You could try converting with Evernote and Joplin - Evernote desktop app can easily import from OneNote and Joplin is another desktop app that can convert from Evernote to markdown. Some people use Evernote-> Notion->Markdown, but that requires uploading and a trial pro account, etc… Maybe just create a small sample notebook to test it on quickly.
Could you share an example of one of the notes that you are trying to convert? Perhaps manually export both a .one and .docx file from Onenote, and then attach the .md file that comes from the Pandoc script? You can put them all in a zip file and attach in a comment here.
Ok, I found the problem. It isn’t pandoc - its something with character encoding in Powershell. I tried to figure it out, but wasn’t able to.
Here’s a modified script that works with chinese characters, however it is less useful than the original as I had to get rid of some of the formatting functions (adding title and date, getting rid of double spaces etc…). The filenames for images won’t have the associated page name either, but they do seem to work. I hope this helps, but I’d still recommend checking out Onenote-> Evernote-> Joplin
Can this be solved by changing Powershell’s default character encoding?Or use other commands to change its default character encoding temporarily, like chcp 65001 ?When we are using Chinese Language as default language in Windows, Powershell’s default character encoding is used to be GB2312, not UTF-8.
Just to give some hints, I haven’t tried to solve this. Hope this could help you find some good solution out.

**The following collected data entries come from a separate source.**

| Crystal | Symmetry | Functional | Density of states within about 0.2 eV of the Fermi level [states/eV per atom] | Mean Fermi velocity [10⁵ m/s] |
|---|---|---|---|---|
| GaPd<sub>2</sub>Ba | R-3m | r2SCAN | 0.456 | 5.418 |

r2SCAN gives Mg$_2$B$_{24}$C (001) in P$\bar{4}$n2 (outermost layer Mg, subsurface 2 B) a work function φ of 4.40 eV. r2SCAN+rVV10 predicts that C$_{20}$H$_{31}$N$_8$O$_{11}$V$_3$Zn$_2$ (010) in P1 (outermost layer C, subsurface O, 3 H (out of 4 H) and N, from the bulk band edges) has a CBM depth below vacuum of 4.10 eV.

1. Y3Rh3Ga8 (Immm, no. 71), r2SCAN-relaxed structure, a < b < c: r2SCAN+SOC + Boltzmann transport with a constant relaxation time (remark: the same calculation in r2SCAN missed its lab check on Hall coefficients for a constant mean free path; the mean Hall coefficient's sign depends on the scattering that is assumed) weak-field ordinary Hall coefficient at 295 K with the magnetic field along the a axis -6.25 ×10⁻¹⁰ m³/C, low-field ordinary Hall constant at 295 K for a field applied along the b direction (positive if hole-like) -1.53 ×10⁻¹⁰ m³/C, low-field ordinary RH (295 K, H ∥ c) 0.388 ×10⁻¹⁰ m³/C, 295 K ordinary Hall coeff. (low field, avg. over directions, − for electrons, + for holes) -2.47 ×10⁻¹⁰ m³/C
2. Ca3Hg2 (P4/mbm, no. 127), DFT-r2SCAN optimised crystal structure: r2SCAN + Boltzmann transport with a constant relaxation time (remark: this method missed its lab check on Hall coefficients for a constant mean free path) weak-field ordinary Hall coefficient at 295 K with the magnetic field along the a axis -0.148 ×10⁻¹⁰ m³/C, low-field ordinary RH (295 K, H ∥ c) 5.67 ×10⁻¹⁰ m³/C, 295 K ordinary Hall coeff. (low field, avg. over directions, − for electrons, + for holes) 1.79 ×10⁻¹⁰ m³/C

Pandoc converts it properly, and defaults to UTF8. My powershell is defaulted to UTF8 (this must be the default now, because I never changed it) and I tried using UTF16 as well.
The problem is that any of the functions that do a search/replace within the text (renaming the images, inserted files, and cleaning up some of the symbols/formatting) break with any Chinese (or Korean or Japanese) characters, even when I set it to encode with utf8 on reading from the file and writing back to the file. More specifically, the issue seems to be with any sort of function or read/write from a variable that is derived from the OneNote xml schema. When I simply write a line to the file with something like $var = “事件基本信息”, it writes properly, but $var = $page.name (which is in Chinese characters from the XML) doesn’t work. Interestingly, if I print that variable to the Console, it prints fine. But, again, even just search/replace for symbols like “\” breaks it when they are on a line with Asian characters. Its gotta be a mismatch with encoding between Powershell and the actual document.
Anyway, I spent a few hours on it and couldn’t get it to work and gave up and supplied a “fix” that doesn’t apply changes that break the conversion, which should be 90+% of the way there. I’m a hacker in the hackiest sense, so if you or someone else wants to/can fix it, please go for it and share the results/fix here or on the Github.
You could even try posting an issue at the original Github repo - that guy is a wizard, but I suspect he has heard more than enough from me (which is what spurred me to fork my own version to begin with).
Thanks for working on the get onenote to Obsidian.
I pasted the onenote2markdown script into powershell (run as administrator) and I got the message below at the end of the script run (I’m running the latest onenote and cannot seem to be able to open it as administrator).
That is odd. Did you literally copy and paste the script code into Powershell or did you run the script by navigating to the folder it is saved in and typing .\ConvertOnenote2Markdown-v2.ps1?
Also, I believe that it is necessary to have OneNote and Powershell either both run as administrator, or both NOT run as admin. Try using a normal Powershell terminal.